Not strictly a nymph, although the same techniques are the down fall of trout feeding on these morsels. Best patterns incorporate a thorax of orange, and a curved dark green body, usually size 12 and 14. A green nymph with an orange hot spot is as good as any. These are best early and late in the season, the trout seem to change preference once the season gets past November. These guys are down deep, 8 to 15 feet not at all uncommon. There is really only one type of retrieve for fishing with shrimp and scud patterns, and that is the figure eight. The takes here are usually very soft, so direct contact with the fly is crucial. The best of this type of fishing is in Arthurs Lake, out over the weed beds in Jonah Bay, Hydro Bay, Creely Bay, and some sections of the Morass.

Chironomids or midges
Not many anglers recognise the significance of the midge to the Tasmanian trout, but trout in all lakes will feed voraciously on these intriguing insects given the right conditions. The most common of patterns are the small curved buzzers that the English use to such great effect. Always tied small, size 14, 16, and 18 will see you through. The midge pupa start to emerge almost as soon as the season opens, so it always pays to have imitations at the ready. They will be on the menu from the bottom to the top, as a dropper fly with a stick caddis and a scud they are invaluable. The retrieve can be varied between a figure eight and slow short draws. When fish porpoise the surface they are usually taking the midge just below the surface, so accurate, inert presentations are essential. Don't get too worked up if you can't catch these fish, I am sure the main barrier is that they just don't see your fly, persistence will often pay off.
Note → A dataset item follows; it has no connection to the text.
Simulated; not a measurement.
{"material": "amorphous Hf₅₈Al₄₂ oxynitride with 7% N", "nominal_atomic_percent": {"Al": 15.39, "Hf": 21.25, "N": 4.44, "O": 58.93}, "how_its_cells_were_made": "The learned potential PET-MAD-S 1.6 cooled 6 melts of about 101 atoms (starting temperature 3700 to 4400 K) at 81 to 97 K/ps, with its pressure corrected to DFT's, to 45% of their starting temperature, and then to 300 K in a few ps. VASP, in r²SCAN+rVV10 without spin, then relaxed each glass's atoms and volume at 0 K. Springs kept the hot anions from pairing. So fast a quench leaves more disorder than a real glass has, and the composition may really crystallise or unmix.", "cell": "Number 5 of 6. One cell's values scatter about the glass's.", "atoms_in_the_cell": {"Al": 16, "Hf": 21, "N": 4, "O": 60}, "structure": {"method": "A learned potential's quench, last relaxed in r²SCAN+rVV10 by our DFT code.", "cubic_cell_side_angstrom": 10.412, "positions_angstrom": {"Al": [[9.03, 8.57, 1.95], [9.89, 6.47, 10.34], [9.62, 7.85, 4.97], [4.76, 4.94, 6.51], [6.43, 1.52, 5.25], [4.56, 6.16, 4.22], [8.63, 8.98, 7.77], [5.16, 3.57, 8.67], [6.82, 0.6, 2.53], [10.26, 6.45, 7.45], [8.24, 2.81, 2.92], [1.03, 5.82, 4.58], [2.65, 5.78, 8.86], [9.65, 0.53, 0.84], [1.01, 9.54, 3.29], [6.73, 3.83, 0.58]], "Hf": [[9.86, 3.47, 10.07], [4.42, 3.33, 3.27], [7.28, 5.71, 8.42], [6.61, 8.64, 4.96], [7.82, 1.73, 8.06], [4.24, 0.54, 7.58], [1.79, 3.53, 7.2], [4.29, 9.12, 2.36], [7.9, 6.07, 3.03], [6.5, 9.18, 10.19], [1.89, 6.15, 1.71], [0.57, 0.89, 8.44], [4.86, 7.96, 7.82], [2.67, 1.11, 5.02], [4.08, 1.54, 0.57], [2.49, 8.11, 5.1], [9.65, 0.89, 5.18], [4.86, 6.14, 0.95], [1.11, 2.83, 2.81], [9.01, 4.14, 5.65], [2.18, 8.97, 10.09]], "N": [[3.94, 5.39, 2.61], [6.45, 7.47, 8.95], [1.31, 7.56, 3.46], [3.58, 4.53, 7.83]], "O": [[8.68, 5.24, 9.71], [5.75, 7.98, 1.28], [3.29, 7.74, 1.22], [2.99, 9.81, 6.25], [9.26, 3.22, 7.92], [7.62, 0.12, 5.0], [5.97, 1.53, 7.04], [5.15, 6.65, 6.39], [0.95, 0.98, 3.76], [5.34, 2.96, 1.36], [4.3, 7.95, 4.12], [4.74, 9.65, 9.16], [0.81, 1.69, 6.33], [5.5, 9.35, 6.53], [0.25, 2.11, 1.15], [6.21, 4.32, 7.35], [9.22, 1.44, 9.68], [4.98, 4.46, 4.86], [2.76, 9.81, 3.67], [3.06, 10.25, 1.03], [2.95, 2.49, 1.91], [4.29, 2.08, 9.13], [5.64, 0.31, 1.16], [1.2, 2.74, 8.96], [9.54, 6.07, 4.45], [9.71, 2.75, 4.02], [0.43, 5.0, 0.59], [6.39, 6.72, 4.11], [3.01, 7.53, 8.63], [2.39, 0.07, 8.64], [10.39, 9.65, 1.95], [1.11, 4.83, 3.09], [8.48, 1.08, 2.28], [0.4, 9.99, 9.97], [8.34, 3.47, 1.25], [7.48, 10.06, 8.6], [8.98, 6.93, 1.39], [7.84, 4.3, 3.94], [6.6, 2.15, 3.48], [8.72, 5.67, 6.95], [9.49, 0.09, 7.22], [9.49, 7.59, 8.64], [5.71, 4.9, 9.82], [1.01, 5.43, 8.29], [2.61, 3.01, 4.3], [6.02, 9.69, 3.34], [6.8, 2.77, 9.44], [2.83, 6.11, 5.19], [0.02, 9.45, 4.82], [3.1, 5.45, 0.09], [0.61, 4.48, 5.81], [3.19, 2.07, 6.79], [8.06, 2.31, 5.94], [0.98, 7.41, 0.23], [4.65, 1.43, 4.64], [6.61, 5.32, 1.66], [8.41, 8.19, 3.57], [0.61, 7.29, 6.11], [8.28, 8.21, 6.2], [8.2, 9.56, 0.77]]}}, "density": {"method": "The volume that VASP's r²SCAN+rVV10 gave after the learned potential's quench.", "known_error": "It was 4% from the measured density (root mean square) in 45 oxide glasses and dense films.", "g_per_cm3": 7.64}, "thermal_conductivity": {"method": "Calculated by the harmonic theory of Allen and Feldman, in r²SCAN+rVV10 without spin, by our plane-wave PAW DFT code. That relaxed the cell's atoms again at its volume, to 0.003 eV/Å, and found its force constants by perturbation theory, at 500 eV and Γ. They were interpolated to 4×4×4 wavevectors, with the long-ranged forces of the Born charges. A mode's diffusivity sums its couplings to the others by the heat flux, and we gave that sum's delta function a Gaussian's standard deviation of 1.3 meV, which is four spacings of the lower half of the modes. The modes have Bose–Einstein statistics, and the structure is frozen at every temperature. Anharmonicity, the long free paths of sound waves, any electrons' heat and a film's interfaces are left out.", "known_error": "It usually reads low, and it failed its check on films. For about 55 bulk oxide glasses at room temperature, it gave a median 0.8 of the measured value, and 0.65 to 1.1 for eight in ten. About a quarter of those were measured as diffusivities, which we multiplied by our own heat capacities. For 19 oxide and nitride films the median was 0.8 too, but that range was 0.5 to 1.6, and it predicted the changes between one laboratory's films no better than assuming none. In–Zn and In–Ga–Zn oxides read 0.45 to 0.75, and no oxide of Hf or Zr could be checked. Other temperatures are nearly unchecked, and the cold values can be much lower still, as Si₃N₄'s was at 100 K.", "at_300_k_w_per_m_k": 0.923, "along_x_y_and_z_at_300_k_w_per_m_k": [0.903, 0.931, 0.937], "by_temperature_w_per_m_k": {"100 K": 0.388, "150 K": 0.571, "200 K": 0.721, "250 K": 0.837, "300 K": 0.923, "400 K": 1.04, "500 K": 1.1, "600 K": 1.14}}, "dielectric_response": {"method": "Perturbation theory in r²SCAN+rVV10 by our DFT code, on a shifted 2×2×2 mesh, with the ions' part from the harmonic modes at Γ. One soft mode can dominate that part in a cell.", "known_error": "These weren't themselves checked against measurements. In 356 oxide cells both constants were a median 2% above those of a method in VASP, whose static constant erred by about 25% against measured oxides. That one was 1.6 to 1.8 times too high for five of nine films with much La or Zr, and only 0.4 to 0.6 of the four highest measured constants, those of Nb₂O₅, SrTa₂O₆, LaLuO₃ and a bismuth borate.", "electronic_dielectric_constant": 4.11, "static_dielectric_constant": 16.8, "mean_born_charges_e": {"Al": 3.01, "Hf": 4.81, "N": -2.75, "O": -2.3}}, "run_times": ["r²SCAN+rVV10 relaxation, perturbation theory with a field and Allen–Feldman sums in our DFT code (101 atoms): 556 s on 16 vCPUs (AMD EPYC)."]}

All major impoundment have good hatches of midges, every lake I have ever fished has them, early on calm mornings the best time to find them, or the worst time, if you can't catch them.
In summary, choose the nymph appropriate to the season and the location you are in, and if in doubt, fish it slow. The beauty of nymphing is that your flies are in the best element for the trout, over 80% of their food comes from below, so you are directly imitating what they are foraging for.
Nymphing provides the best general purpose fishing method when there is no hope of surface activity, and you just know that they are down there having a feast. Get with the strength, and get with nymphing.